Pedro Almodóvar's latest feature film gives off a mysterious aura. Deliberately sober, this "pure" drama studies the character of Julieta, a protagonist inhabited by absence and focussed on the past. This is his sixth film in Competition, after All About My Mother (Todo sobre mi madre), Award for Best Director in 1999, Bad Education (La mala educación) (2004), Volver, Award for Best Screenplay in 2006, Broken Embraces (Los abrazos rotos) (2009), and La Piel que habito (2011).
The film, which was originally to be called Silence, moves away from Madrid-style expressiveness and leaves the space open for things unsaid, through the character played by Adriana Ugarte (Julieta in the 1980s at 25) and Emma Suàrez (Julieta today). The silences are embodied by the new "chicas Almodóvar" with restraint, according to the Spanish director's wish.
By exploring mother-daughter relationships anew in Julieta, Almodóvar once again celebrates eternal femininity. In this film of women marked by the painful absence of the heroine's daughter, "pain becomes the protagonist and silence accompanies it", as Emma Suarez points out in relation to her character. The destiny, guilt, and pain of a mother are etched into this drama, in a serious register that the Madrid-based director explores like a character.
Not only do women give life, but they're also stronger through enduring, managing, suffering, and appreciating everything life brings.
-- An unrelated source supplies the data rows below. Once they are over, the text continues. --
formula & functional & remark & n-type SBH [eV] \\
\hline
NbN(100) contact to MoSi$_2$N$_4$ monolayer & ML-r²SCAN+rVV10 with HSE06 band edges & this method failed a lab check & -0.15 \\
monolayer GeS on Ir(100) & ML-r²SCAN+rVV10 with HSE06 band edges & this method failed a lab check & 0.86 \\
monolayer ZrS3 on Cu3Au(111) & ML-r²SCAN+rVV10 with HSE06 band edges & this method failed a lab check & 0.12 \\
ZrSiTe contact to GaTe monolayer & ML-r²SCAN+rVV10 with HSE06 band edges & this method failed a lab check & 1.35 \\
IrO$_2$(110) contact to MoSe$_2$ monolayer & ML-r²SCAN+rVV10 with HSE06 band edges & this method failed a lab check & 1.53 \\
Cu$_3$Au(111) contact to MoSSe monolayer (Se side down) & ML-r²SCAN+rVV10 with HSE06 band edges & this method failed a lab check & 0.76 \\
Ru(11$\bar{2}$0) contact to HfS$_2$ monolayer & ML-r²SCAN+rVV10 with HSE06 band edges & this method failed a lab check & 0.63 \\
monolayer SnSe on Re(10-10) & ML-r²SCAN+rVV10 with HSE06 band edges & this method failed a lab check & 0.55 \\
PdTe$_2$ contact to PdSe$_2$ monolayer & ML-r²SCAN+rVV10 with HSE06 band edges & this method failed a lab check & 1.00 \\
Ag(100) contact to PtSe$_2$ monolayer & ML-r²SCAN+rVV10 with HSE06 band edges & this method failed a lab check & 0.75 \\
Sn(100) contact to ZrS$_3$ monolayer & ML-r²SCAN+rVV10 with HSE06 band edges & this method failed a lab check & 0.11 \\
monolayer MoSSe (Se side down) on RhTe2 & ML-r²SCAN+rVV10 with HSE06 band edges & this method failed a lab check & 1.19 \\
ZrSiSe contact to PtS$_2$ monolayer & ML-r²SCAN+rVV10 with HSE06 band edges & this method failed a lab check & 0.79 \\
Tl(10$\bar{1}$0) contact to Bi$_2$Te$_3$ monolayer & ML-r²SCAN+rVV10 with HSE06 band edges & this method failed a lab check & -0.81 \\
Os(0001) contact to GaSe monolayer & ML-r²SCAN+rVV10 with HSE06 band edges & this method failed a lab check & 0.87 \\
monolayer ZrNCl on NbS2 & ML-r²SCAN+rVV10 with HSE06 band edges & this method failed a lab check & 1.65 \\
VS$_2$ contact to PdS$_2$ monolayer & ML-r²SCAN+rVV10 with HSE06 band edges & this method failed a lab check & 1.44 \\
Ir(100) contact to Bi$_2$Se$_3$ monolayer & ML-r²SCAN+rVV10 with HSE06 band edges & this method failed a lab check & -0.50 \\
Ni(100) contact to GaTe monolayer & ML-r²SCAN+rVV10 with HSE06 band edges & this method failed a lab check & 0.76 \\
TiTe$_2$ contact to BiOI monolayer & ML-r²SCAN+rVV10 with HSE06 band edges & this method failed a lab check & 0.18 \\
monolayer WSe2 on Ni(111) & ML-r²SCAN+rVV10 with HSE06 band edges & this method failed a lab check & 0.83 \\
Bi(0001) contact to SnS$_2$ monolayer & ML-r²SCAN+rVV10 with HSE06 band edges & this method failed a lab check & 0.20 \\
CoSi$_2$(110) contact to WSi$_2$N$_4$ monolayer & ML-r²SCAN+rVV10 with HSE06 band edges & this method failed a lab check & 1.78 \\
monolayer BiOCl on Bi(0001) & ML-r²SCAN+rVV10 with HSE06 band edges & this method failed a lab check & -0.16 \\
TiN(110) contact to InSe monolayer & ML-r²SCAN+rVV10 with HSE06 band edges & this method failed a lab check & 0.64 \\
ZrTe$_2$ contact to h-BN monolayer & ML-r²SCAN+rVV10 with HSE06 band edges & this method failed a lab check & 3.85 \\
NiSi$_2$(111) contact to arsenene monolayer & ML-r²SCAN+rVV10 with HSE06 band edges & this method failed a lab check & 0.75 \\
monolayer SnSe on Sn(100) & ML-r²SCAN+rVV10 with HSE06 band edges & this method failed a lab check & 0.72 \\
Pd(111) contact to Bi$_2$Te$_3$ monolayer & ML-r²SCAN+rVV10 with HSE06 band edges & this method failed a lab check & -0.41 \\
Pd(110) contact to MoSe$_2$ monolayer & ML-r²SCAN+rVV10 with HSE06 band edges & this method failed a lab check & 0.97 \\
Cd(10$\bar{1}$0) contact to PtS$_2$ monolayer & ML-r²SCAN+rVV10 with HSE06 band edges & this method failed a lab check & 0.72 \\
Cu(110) contact to GeS monolayer & ML-r²SCAN+rVV10 with HSE06 band edges & this method failed a lab check & 0.91 \\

Machine-learning estimates for known or invented materials.

Calculations on Rb<sub>6</sub>O(AsO<sub>4</sub>)Cl [#216] with ML-hybrid DFT (HSE06) yield a predicted band gap of 2.70 eV.
With ML-hybrid DFT (HSE06), we obtain for Ga3Ge2BiSb8Pd6 [P-4m2] a predicted band gap of 0.00 eV.
With ML-hybrid DFT (HSE06), we obtain for Li<sub>2</sub>Cr<sub>3</sub>SbO<sub>8</sub> [#186] a predicted band gap of 3.94 eV.
With ML-hybrid DFT (HSE06), we obtain for K<sub>2</sub>LiSb<sub>3</sub>O<sub>9</sub> [#15] a predicted band gap of 3.93 eV.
Crystal  Space group  System  Theory  κ_lat without phonon-isotope scattering [W/m-K]
Cd2ScCr3Se8  R-3m  at 300 K  ML-r2SCAN  7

# A fitted model's guesses for possibly hypothetical materials

ML-r2SCAN+rVV10 with HSE06 band edges run on Im-3m Ta(110) on F-43m InP(111)B (remark: this method failed a lab check) finished: Ec − EF at the interface = 0.46 eV
ML-r2SCAN with hybrid band edges run on ML MoTe2/a-Mg0.8Hf0.2O0.87N0.22 interface (remark: a learned potential made the glass; this method failed a lab check) finished: CBM of Mg0.8Hf0.2O0.87N0.22 relative to MoTe2 = 2.25 eV
ML-r2SCAN run on Ti (P6/mmm), dilute Au impurity finished: solution enthalpy referenced to the pure solute element = -0.90 eV
ML-r2SCAN+rVV10 run on Ba2Ca2P3 (C2/m) finished: formation energy = -1.29 eV atom⁻¹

Estimates from a network trained on simulations for possibly hypothetical materials (not first-principles results)

ML-r2SCAN+rVV10 run on monoclinic Li2Ga2S3Se (C2), at 300 kelvin finished: lattice thermal conductivity in 100 nm grains = 5.1 W/(m K)
ML-DFT-r2SCAN run on MnGeC2 (Pna21), at 300 K finished: lattice thermal conductivity in 100 nm grains = 11.4 W/(m K)
ML-r2SCAN+rVV10 run on GeSb2S6 (R3), at 300 K finished: lattice thermal conductivity in 100 nm grains = 2.07 W/(m K)
ML-r2SCAN+U run on MgNi2F6 (C2/m), at 300 K finished: lattice thermal conductivity in 100 nm grains = 7.2 W/(m K)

Only fate is stronger than a woman.
His twentieth feature film has new muses and some longstanding accomplices, including Rossy de Palma, as an austere character just this once.
Julieta has its literary origins in three short stories (Chance, Soon, and Silence) from the Runaway collection by Canadian writer Alice Munro, and features an absence of humour and a discreet soundtrack.